NVIDIA GT200 Rumours & Speculation Thread

Status
Not open for further replies.
If both IHVs have merely increased the amount of ALUs per cluster, I have severe doubts that 2008 will be an interesting year. They might increase arithmetic throughput on paper with such a "quick and dirty" trick, yet not overall efficiency.
 
If both IHVs have merely increased the amount of ALUs per cluster, I have severe doubts that 2008 will be an interesting year. They might increase arithmetic throughput on paper with such a "quick and dirty" trick, yet not overall efficiency.
Well, such G100 would still have 50% more processors than G80 (24 vs 16) so it should be quite faster anyway. But i'd prefer the same amount of SPs/processor myself.
 
Well, such G100 would still have 50% more processors than G80 (24 vs 16) so it should be quite faster anyway. But i'd prefer the same amount of SPs/processor myself.

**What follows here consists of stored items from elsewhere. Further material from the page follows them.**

Q: What does ML-r²SCAN give for a film of HoTa on amorphous HfSiO4, with 7 interfacial O atoms per nm² (remark: a learned potential made the glass; this method failed a lab check)?
A: The metal gate effective work function is 3.67 eV.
A fitted model's guesses for real and hypothetical materials (not first-principles results)

Compound	Space group	Method	Remark	Result
Sc3Rh4As4	Immm	ML-r2SCAN meta-GGA	-	ε_2^inter(1.25 eV) 19.8
CuF4	Fdd2, no. 43	ML-r2SCAN and HSE06	-	lattice contribution to the permittivity ε_latt 1.79
AlKP4O12	P-4m2, no. 115	ML-r2SCAN meta-GGA	-	r2SCAN band gap before spin-orbit correction 6.25 eV
film of Au(111) on Ca4Bi2O(001), fit 2	-	ML-r2SCAN+rVV10 with HSE06 band edges	this method failed a lab check	Schottky barrier to the valence band 0.18 eV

* Pb(111)/rutile-type SiO2(100): ML-r2SCAN+rVV10 (remark: this method failed a lab check) interface separation energy 0.26 J/m²
* cubic Na3OCl(110) on top of TiO2(110) (P42/mnm): ML-r2SCAN+rVV10 with HSE06 band edges valence band discontinuity ΔEv (positive if higher in Na3OCl) 2.02 eV
* BiIrSe (P213), Sb on Se's site: ML-DD-RSH-CAM (remark: further charges may be stable) charge-state transition level (+1/0) referenced to the VBM 0.12 eV
* trigonal Rb4InFe2AgCl12 (P3m1): ML-r2SCAN+U me* 1.83 m0
* tetragonal TiNb2Al4 (I4/mmm): ML-r²SCAN K0 140 GPa
* In2PO4(AsO4) (Pmc21): ML-r²SCAN rigidity modulus 41.2 GPa
* melt-quenched amorphous Sc–Si–O (23.5 at.% Sc, 13.8 at.% Si and 62.8 at.% O): an ML model of a learned potential mass density (ρ) 3.25 g/cm3
* hexagonal GaS(0001) with a rhombohedral SrSn2As2(0001) overlayer: ML-r2SCAN+rVV10 (remark: this method failed a lab check) work of separation per unit area 0.25 J/m²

Values estimated by a neural network for known or invented materials.

ML-r2SCAN+rVV10 predicts that triclinic Fe10H11Ti3OS (P-1, triclinic) has a formation energy per atom of -0.3 eV per atom.
ML-DFT (r2SCAN) gives cubic V2LaNaO6 (Fm-3m, cubic) a formation energy per atom of -2.9 eV per atom.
Estimates, from a fitted model

Table. ML-estimated c lattice parameter [Å].
Co6NiS2 (space group P-62m): 3.925
Ca<sub>3</sub>Ta<sub>6</sub>O<sub>11</sub> (space group #164): 8.79
LiSrPO<sub>4</sub> (space group #159): 7.16
Li<sub>4</sub>ZrSi<sub>2</sub> (space group #166): 19.78
AlFeGe<sub>0.08</sub>Si<sub>0.92</sub> (space group #109): 8.34
Er3GaNiS7 (space group P63): 6.03
Tb6Pb8OF32 (space group R-3): 10.47
MnZnW<sub>3</sub>O<sub>8</sub> (space group #186): 11.13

ML estimates for known or invented materials (not simulated directly):

| Compound | Functional | Remark | Electron barrier from In0.5Al0.5As0.5625Sb0.4375 into InAs0.875Sb0.125 [eV] |
|---|---|---|---|
| interface of In0.5Al0.5As0.5625Sb0.4375 with InSb0.125As0.875 on GaSb(001) | ML-HSE06 with spin–orbit coupling | this method failed a lab check | -0.83 |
compound; method; remark; work of interfacial separation [J/m2]
film of hexagonal Ta3AlC2(0001) on cubic Laves phase YPt2(110); ML-r2SCAN+rVV10; this method failed a lab check; 4.29
film of hexagonal Co(0001) on orthorhombic YAlO3(001); ML-r2SCAN+rVV10; this method failed a lab check; 1.58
{"compound": "MgN2F4", "space_group": "C2/m", "method": "ML-r2SCAN+U+rVV10 and HSE06", "static dielectric constant": 3.69}
{"compound": "AgZnCrF6", "space_group": "P-31c", "method": "ML-r2SCAN+U and HSE06", "static dielectric constant": 5.85}
{"compound": "Ni2MnO4 (nickel manganese oxide)", "space_group": "Cmmm", "method": "ML-r2SCAN+rVV10", "static dielectric constant": 11.0}
{"compound": "YMnO2(BO3)", "space_group": "P212121", "method": "ML-r2SCAN+U and HSE06", "static dielectric constant": 12.7}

Having the same amount of SPs per processor would be another scenario that could eventually under circumstances make sense. Instead of having MADD+MUL, what exactly speaks against having more than 3 FLOPs/SP (whereby the third FLOP is rather rarely used for general shading afaik)?

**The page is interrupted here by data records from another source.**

Predictions of a model fitted to DFT for possibly hypothetical materials (not calculations):

[ML-r2SCAN meta-GGA] Sc2OC (R-3m): average sound velocity = 6.3 km s⁻¹
[ML-r2SCAN+U+rVV10] Rb12Mn8CuCl33 (P-1): predicted Eg^SOC = 0.1 eV
[ML-r2SCAN shifted to the HSE06 gap] SrZnNpO6 (P-31c, trigonal): predicted offset of the absorption onset above the band gap = 0.09 eV
[ML-r2SCAN meta-GGA] Nb2O5 (P2/m, monoclinic), temp. 300 K: median group velocity vg of the heat carriers = 3.3 km s⁻¹
[ML-r2SCAN meta-GGA] Ba2PAu4Zn3 (P-4m2, tetragonal): absorption cross section per particle volume (C_abs/V) for a small sphere immersed in water, 700 to 1350 nm = 5.0 μm²/μm³
[ML-r2SCAN with HSE06 band edges] Ti3NbGePO13 (Cc, monoclinic), H interstitial (H(i)), at the defect's most favorable μ limit (remark: further charges may be stable): E_f(q = -1, EF = E_VBM) = 5.3 eV
[ML-r2SCAN meta-GGA] Ta6Ti3Sn2Sb4Rh3 (I-42d, tetragonal): thin-film piezo coefficient e31f (max.) = 0.7 C/m2
[ML-r2SCAN meta-GGA] RhNi5Al2 (I4/mmm): elastic tensor component C66 = 126 GPa
[ML-r2SCAN+rVV10 with HSE06 band edges] film of As2O5 (101) [P2_12_12_1] on GeSe (100) [Pnma]: Ec(As2O5) - Ec(GeSe) = -0.6 eV
[ML-r2SCAN meta-GGA] BaFe4BiP2 (P4/mmm, tetragonal): localised surface plasmon Q factor (−ε1/ε2) for 633 nm light = 0.1
[ML-r2SCAN+rVV10] Mg2TiSe4 (I-42m, tetragonal): spacing of the two lowest CBs = 0.1 eV
[ML-r2SCAN meta-GGA] ScNbZn4 (F-43m): mass per unit volume = 7.1 g/cm^3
At the ML-r²SCAN level, the crystalline MoZnC₂/Al₂O₃ interface, with 7 interfacial O atoms per nm² (remark: a learned potential made the glass; this method failed a lab check) shows an effective work function of 4.8 eV.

compound; space group; case; functional; remark; defect formation energy at mid-gap [eV]
tantalum oxide nitride (TaON); P21/c, #14; tantalum-site tungsten (W_Ta), in the growth that favours it most; ML-r2SCAN with HSE06 band edges; further charges may be stable; 0.40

I'm not saying it is or will be, I'm merely pointing out (as again in the past) that sterile numbers are just that sterile numbers and they mean jacksh*t until more details surface about the internas of an architecture and per FLOP overall efficiency. A G71/GX2 has on paper more theoretical MADD FLOPs than a G80...errrr so what?
 
Just a random idea: increase the number of ALUs per Interpolation/SFU unit. The current ratio is very high and it seems simpler to me (and more efficient) to change that rather than try to expose the MUL better...
 
Just a random idea: increase the number of ALUs per Interpolation/SFU unit. The current ratio is very high and it seems simpler to me (and more efficient) to change that rather than try to expose the MUL better...
It would require re-engineering of the operand paths (more bandwidth!) to enable this performance gain, I guess. It's certainly an intriguing idea.

Jawed
 
Just a random idea: increase the number of ALUs per Interpolation/SFU unit. The current ratio is very high and it seems simpler to me (and more efficient) to change that rather than try to expose the MUL better...

I wasn't thinking of "just exposing" the MUL better.
 
It would require re-engineering of the operand paths (more bandwidth!) to enable this performance gain, I guess. It's certainly an intriguing idea.
I'm not sure if I'm misunderstanding what I said or if it's the other way around! :) My idea was to change the ratio, which can be accomplished not only by increasing the number of SPs per multiprocessor but also by decreasing the number of interpolators per multiprocessor. Remember that the two interpolators are 4-wide, while the ALU is 8-wide... That doesn't mean you couldn't make the ALU wider instead, but both are possible.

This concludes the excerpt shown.